• **Work request**:
Use the honey bun cake recipe to answer these questions.
1. How much sour cream does the cake call for?
2. At what temperature and for how long is the cake baked?
3. Which three ingredients make up the glaze, and in what amounts?

Spring Blossoms

Wednesday, January 9, 2008

HONEY BUN CAKE


1 box yellow cake mix
4 eggs
3/4 c. cooking oil
2/3 c. water
1 c. sour cream
1 c. brown sugar
3 tsp. cinnamon

Mix cake mix, eggs, oil, water and sour cream. In separate bowl mix
brown sugar and cinnamon. Pour half of batter in pan, sprinkle half of
sugar mixture over batter and swirl it in. Pour remaining batter in
pan and sprinkle rest of sugar mixture in and swirl it in. Bake in
9x13 cake pan at 325 degrees for 40 minutes.

GLAZE FOR HONEY BUN CAKE:

4 tbsp. milk
2 c. confectioners sugar
1 tsp. vanilla

Combine together and pour over hot cake.

• **Information provided**:
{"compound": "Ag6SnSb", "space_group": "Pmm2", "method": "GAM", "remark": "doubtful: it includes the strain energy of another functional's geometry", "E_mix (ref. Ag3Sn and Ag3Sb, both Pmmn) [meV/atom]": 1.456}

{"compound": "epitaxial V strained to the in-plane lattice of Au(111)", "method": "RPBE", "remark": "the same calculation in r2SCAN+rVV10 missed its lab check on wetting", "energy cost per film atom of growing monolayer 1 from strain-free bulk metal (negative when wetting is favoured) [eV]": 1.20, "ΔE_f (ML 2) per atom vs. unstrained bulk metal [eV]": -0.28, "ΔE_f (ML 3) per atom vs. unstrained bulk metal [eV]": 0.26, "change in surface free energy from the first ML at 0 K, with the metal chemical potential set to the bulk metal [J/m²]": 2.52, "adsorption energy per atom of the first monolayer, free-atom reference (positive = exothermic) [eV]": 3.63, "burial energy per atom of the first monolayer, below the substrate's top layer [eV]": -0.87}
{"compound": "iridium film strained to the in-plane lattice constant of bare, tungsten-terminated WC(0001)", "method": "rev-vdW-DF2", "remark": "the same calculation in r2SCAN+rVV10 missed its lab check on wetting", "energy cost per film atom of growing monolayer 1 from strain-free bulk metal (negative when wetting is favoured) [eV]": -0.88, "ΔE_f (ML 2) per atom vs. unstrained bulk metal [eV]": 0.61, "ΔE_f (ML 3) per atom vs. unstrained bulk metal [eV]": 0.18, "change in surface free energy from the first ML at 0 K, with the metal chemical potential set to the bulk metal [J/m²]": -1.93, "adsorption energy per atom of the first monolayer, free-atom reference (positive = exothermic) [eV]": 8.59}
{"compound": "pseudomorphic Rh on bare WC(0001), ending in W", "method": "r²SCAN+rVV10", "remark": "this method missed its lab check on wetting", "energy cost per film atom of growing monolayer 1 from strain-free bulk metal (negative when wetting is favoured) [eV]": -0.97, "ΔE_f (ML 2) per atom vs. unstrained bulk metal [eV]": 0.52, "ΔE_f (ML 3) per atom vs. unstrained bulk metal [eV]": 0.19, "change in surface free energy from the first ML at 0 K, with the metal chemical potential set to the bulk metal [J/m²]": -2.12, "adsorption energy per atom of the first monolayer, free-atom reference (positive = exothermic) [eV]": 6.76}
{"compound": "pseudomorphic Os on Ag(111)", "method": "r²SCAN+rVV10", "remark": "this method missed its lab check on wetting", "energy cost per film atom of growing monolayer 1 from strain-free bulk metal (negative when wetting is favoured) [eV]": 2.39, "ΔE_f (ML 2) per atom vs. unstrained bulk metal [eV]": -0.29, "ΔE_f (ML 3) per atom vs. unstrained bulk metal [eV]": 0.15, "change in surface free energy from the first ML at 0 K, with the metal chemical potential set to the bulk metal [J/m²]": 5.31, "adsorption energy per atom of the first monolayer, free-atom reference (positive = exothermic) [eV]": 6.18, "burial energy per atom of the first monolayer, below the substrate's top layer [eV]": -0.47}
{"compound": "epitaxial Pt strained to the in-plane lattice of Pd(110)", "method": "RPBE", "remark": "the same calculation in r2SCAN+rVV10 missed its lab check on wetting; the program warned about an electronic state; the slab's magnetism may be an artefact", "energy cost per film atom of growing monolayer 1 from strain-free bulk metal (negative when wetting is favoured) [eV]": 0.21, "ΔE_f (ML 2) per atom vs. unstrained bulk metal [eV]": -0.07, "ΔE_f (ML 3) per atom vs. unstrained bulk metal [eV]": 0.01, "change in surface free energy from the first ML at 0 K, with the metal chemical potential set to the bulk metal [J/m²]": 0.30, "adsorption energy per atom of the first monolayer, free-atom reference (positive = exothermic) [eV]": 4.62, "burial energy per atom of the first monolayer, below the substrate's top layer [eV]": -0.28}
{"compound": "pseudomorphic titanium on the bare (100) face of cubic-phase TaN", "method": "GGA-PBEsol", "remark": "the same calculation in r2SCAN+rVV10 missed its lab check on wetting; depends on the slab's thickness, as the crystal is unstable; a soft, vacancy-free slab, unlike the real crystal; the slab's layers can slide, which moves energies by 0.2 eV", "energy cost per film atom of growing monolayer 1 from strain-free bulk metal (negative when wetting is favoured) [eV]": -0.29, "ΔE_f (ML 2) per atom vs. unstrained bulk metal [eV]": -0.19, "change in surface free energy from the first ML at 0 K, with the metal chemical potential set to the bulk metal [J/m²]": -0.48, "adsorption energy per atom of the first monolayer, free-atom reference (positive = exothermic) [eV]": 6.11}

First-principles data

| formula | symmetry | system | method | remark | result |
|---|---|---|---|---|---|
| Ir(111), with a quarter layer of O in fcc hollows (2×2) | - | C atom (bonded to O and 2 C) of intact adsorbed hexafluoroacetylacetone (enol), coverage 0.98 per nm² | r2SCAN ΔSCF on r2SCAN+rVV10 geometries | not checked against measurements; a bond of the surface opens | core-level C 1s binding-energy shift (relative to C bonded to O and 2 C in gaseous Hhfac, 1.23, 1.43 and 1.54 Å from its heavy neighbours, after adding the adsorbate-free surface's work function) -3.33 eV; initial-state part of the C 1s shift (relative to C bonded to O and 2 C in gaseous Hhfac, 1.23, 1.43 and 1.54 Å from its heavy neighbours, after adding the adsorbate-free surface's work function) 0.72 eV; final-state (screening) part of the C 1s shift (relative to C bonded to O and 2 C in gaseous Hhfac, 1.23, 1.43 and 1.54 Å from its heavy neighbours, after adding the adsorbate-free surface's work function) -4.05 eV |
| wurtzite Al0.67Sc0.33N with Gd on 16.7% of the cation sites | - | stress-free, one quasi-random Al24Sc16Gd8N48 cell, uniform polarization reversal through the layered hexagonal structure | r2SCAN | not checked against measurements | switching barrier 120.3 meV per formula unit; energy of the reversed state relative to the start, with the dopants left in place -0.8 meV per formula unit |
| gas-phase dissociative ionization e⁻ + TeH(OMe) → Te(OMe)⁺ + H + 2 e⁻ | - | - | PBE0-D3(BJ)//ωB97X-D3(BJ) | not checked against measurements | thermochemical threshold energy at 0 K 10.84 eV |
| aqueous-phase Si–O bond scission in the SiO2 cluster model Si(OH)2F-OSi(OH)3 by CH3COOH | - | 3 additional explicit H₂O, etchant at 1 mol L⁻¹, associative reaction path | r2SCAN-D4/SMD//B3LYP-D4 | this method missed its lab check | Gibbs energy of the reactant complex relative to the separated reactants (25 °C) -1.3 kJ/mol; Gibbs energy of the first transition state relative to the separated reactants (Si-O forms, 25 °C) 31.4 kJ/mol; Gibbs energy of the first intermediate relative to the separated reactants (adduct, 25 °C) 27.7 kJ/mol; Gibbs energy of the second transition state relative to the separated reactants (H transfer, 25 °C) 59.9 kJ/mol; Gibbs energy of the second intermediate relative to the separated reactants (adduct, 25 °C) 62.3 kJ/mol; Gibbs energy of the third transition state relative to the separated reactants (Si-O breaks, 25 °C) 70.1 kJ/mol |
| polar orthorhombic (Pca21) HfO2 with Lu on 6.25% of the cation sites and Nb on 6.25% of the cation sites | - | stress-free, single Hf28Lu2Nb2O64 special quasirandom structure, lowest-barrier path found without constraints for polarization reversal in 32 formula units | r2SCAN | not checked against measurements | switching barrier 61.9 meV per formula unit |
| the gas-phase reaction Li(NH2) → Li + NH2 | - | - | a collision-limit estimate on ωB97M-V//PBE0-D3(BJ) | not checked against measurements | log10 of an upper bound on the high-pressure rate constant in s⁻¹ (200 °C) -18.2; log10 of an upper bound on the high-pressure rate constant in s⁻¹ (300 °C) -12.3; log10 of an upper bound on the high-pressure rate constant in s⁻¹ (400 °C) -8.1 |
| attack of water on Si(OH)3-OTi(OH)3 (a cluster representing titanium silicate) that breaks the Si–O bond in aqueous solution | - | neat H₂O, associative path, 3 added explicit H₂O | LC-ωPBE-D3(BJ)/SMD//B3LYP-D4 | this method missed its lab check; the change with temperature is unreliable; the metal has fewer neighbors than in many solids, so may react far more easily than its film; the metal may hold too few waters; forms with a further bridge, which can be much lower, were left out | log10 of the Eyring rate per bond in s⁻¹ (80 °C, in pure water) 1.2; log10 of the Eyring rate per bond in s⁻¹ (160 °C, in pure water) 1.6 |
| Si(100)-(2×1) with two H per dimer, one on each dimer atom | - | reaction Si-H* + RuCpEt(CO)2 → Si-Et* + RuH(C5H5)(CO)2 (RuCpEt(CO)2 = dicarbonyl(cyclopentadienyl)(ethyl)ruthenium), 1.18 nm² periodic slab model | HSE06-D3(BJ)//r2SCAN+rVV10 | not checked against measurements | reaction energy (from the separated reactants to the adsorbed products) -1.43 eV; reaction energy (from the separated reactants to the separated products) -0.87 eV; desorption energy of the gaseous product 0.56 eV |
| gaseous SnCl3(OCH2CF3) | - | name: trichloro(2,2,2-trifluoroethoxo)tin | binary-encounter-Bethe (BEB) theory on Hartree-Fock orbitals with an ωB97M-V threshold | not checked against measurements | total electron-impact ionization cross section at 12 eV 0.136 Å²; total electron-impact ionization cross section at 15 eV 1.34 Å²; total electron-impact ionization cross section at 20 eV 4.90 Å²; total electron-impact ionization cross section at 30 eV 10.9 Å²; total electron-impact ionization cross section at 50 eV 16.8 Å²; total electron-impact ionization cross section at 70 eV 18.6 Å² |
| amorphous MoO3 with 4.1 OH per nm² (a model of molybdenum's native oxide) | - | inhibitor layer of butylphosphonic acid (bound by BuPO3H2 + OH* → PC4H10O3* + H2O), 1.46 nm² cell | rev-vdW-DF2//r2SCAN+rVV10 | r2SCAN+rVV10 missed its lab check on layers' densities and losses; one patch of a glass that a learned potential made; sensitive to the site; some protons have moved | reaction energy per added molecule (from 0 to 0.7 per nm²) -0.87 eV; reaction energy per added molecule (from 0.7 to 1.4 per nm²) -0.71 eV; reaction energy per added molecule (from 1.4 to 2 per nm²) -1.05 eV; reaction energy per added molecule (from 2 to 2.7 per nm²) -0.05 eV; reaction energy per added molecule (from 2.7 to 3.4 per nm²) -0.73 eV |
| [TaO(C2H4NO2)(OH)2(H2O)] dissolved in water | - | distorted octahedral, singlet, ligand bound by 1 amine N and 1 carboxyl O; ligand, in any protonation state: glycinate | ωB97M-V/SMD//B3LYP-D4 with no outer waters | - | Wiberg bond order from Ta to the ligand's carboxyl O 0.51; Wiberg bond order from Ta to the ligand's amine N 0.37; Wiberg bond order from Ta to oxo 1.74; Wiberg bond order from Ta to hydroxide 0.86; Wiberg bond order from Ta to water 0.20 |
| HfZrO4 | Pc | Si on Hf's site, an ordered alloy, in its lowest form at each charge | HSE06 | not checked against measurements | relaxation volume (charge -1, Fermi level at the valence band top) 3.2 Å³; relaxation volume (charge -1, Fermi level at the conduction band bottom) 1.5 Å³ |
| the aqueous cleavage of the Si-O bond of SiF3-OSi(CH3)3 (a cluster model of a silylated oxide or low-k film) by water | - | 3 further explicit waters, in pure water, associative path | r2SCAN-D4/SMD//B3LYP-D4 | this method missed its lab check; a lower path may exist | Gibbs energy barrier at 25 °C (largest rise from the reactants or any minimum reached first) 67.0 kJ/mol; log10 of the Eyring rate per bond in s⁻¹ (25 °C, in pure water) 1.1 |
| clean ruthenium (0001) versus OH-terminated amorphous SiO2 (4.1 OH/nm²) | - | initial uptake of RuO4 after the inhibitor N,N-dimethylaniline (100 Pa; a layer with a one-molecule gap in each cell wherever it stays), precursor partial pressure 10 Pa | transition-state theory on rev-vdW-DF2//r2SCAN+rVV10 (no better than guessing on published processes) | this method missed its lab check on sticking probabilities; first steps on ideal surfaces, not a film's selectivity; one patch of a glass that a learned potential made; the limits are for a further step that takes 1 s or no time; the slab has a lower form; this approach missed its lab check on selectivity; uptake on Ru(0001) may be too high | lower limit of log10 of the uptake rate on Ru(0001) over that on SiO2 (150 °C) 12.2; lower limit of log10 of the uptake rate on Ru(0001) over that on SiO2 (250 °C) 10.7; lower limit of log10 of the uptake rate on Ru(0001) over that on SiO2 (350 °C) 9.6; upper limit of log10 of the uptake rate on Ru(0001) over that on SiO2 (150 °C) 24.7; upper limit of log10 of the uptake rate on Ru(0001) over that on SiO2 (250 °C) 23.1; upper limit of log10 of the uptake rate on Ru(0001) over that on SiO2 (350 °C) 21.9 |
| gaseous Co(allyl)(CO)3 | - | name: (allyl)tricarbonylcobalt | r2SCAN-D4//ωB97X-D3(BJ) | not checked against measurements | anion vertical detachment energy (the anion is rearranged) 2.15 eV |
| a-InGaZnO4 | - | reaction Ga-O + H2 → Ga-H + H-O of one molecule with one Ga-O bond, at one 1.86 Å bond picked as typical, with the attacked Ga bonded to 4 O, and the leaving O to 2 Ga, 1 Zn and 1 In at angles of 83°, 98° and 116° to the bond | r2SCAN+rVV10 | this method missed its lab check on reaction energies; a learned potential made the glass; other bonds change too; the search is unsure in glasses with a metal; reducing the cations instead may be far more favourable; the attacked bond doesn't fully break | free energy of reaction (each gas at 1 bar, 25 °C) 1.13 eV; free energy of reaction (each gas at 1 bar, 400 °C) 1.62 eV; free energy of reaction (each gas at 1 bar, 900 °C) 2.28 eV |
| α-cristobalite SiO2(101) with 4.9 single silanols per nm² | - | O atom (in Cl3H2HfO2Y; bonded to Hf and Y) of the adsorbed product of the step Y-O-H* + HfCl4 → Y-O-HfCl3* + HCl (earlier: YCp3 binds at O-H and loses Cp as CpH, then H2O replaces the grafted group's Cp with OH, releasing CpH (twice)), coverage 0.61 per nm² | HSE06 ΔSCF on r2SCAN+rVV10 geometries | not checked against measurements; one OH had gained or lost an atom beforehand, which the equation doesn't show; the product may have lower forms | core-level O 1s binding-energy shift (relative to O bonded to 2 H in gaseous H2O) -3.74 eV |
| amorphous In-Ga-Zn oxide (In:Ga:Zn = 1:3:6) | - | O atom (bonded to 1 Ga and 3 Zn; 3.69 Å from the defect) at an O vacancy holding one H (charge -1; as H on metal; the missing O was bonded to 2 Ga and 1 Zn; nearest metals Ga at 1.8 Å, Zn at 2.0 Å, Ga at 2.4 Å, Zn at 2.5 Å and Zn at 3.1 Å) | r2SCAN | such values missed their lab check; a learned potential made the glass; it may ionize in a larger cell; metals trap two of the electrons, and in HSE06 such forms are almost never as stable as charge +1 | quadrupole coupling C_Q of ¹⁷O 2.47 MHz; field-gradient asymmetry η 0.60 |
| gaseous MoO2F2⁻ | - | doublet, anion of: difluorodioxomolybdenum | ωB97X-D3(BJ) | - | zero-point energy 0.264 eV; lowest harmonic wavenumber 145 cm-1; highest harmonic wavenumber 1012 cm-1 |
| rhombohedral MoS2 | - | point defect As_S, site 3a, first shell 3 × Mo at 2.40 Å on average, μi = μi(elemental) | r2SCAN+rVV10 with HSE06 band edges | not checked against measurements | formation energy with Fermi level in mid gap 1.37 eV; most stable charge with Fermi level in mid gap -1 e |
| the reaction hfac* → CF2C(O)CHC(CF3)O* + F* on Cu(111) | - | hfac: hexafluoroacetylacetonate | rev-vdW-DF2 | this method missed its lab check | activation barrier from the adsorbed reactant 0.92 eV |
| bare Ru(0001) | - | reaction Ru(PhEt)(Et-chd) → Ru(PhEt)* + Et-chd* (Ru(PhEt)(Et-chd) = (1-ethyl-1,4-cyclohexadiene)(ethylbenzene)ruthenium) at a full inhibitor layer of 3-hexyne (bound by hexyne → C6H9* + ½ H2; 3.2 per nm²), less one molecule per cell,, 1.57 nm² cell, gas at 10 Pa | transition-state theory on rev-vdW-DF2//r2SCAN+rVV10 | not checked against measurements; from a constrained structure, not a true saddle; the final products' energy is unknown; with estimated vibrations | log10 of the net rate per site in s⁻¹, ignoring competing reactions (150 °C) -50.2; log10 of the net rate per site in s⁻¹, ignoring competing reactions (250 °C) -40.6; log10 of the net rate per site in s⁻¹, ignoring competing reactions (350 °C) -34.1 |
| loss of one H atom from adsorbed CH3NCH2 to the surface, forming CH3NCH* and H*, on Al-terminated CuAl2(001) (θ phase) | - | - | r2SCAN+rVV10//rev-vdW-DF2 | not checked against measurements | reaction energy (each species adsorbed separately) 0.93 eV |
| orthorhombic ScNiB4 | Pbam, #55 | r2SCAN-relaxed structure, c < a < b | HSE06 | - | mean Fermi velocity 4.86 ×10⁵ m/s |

• **Reply**:
1. The cake calls for 1 cup of sour cream.
2. It is baked at 325 degrees for 40 minutes.
3. The glaze is made of 4 tbsp. of milk, 2 c. of confectioners sugar and 1 tsp. of vanilla.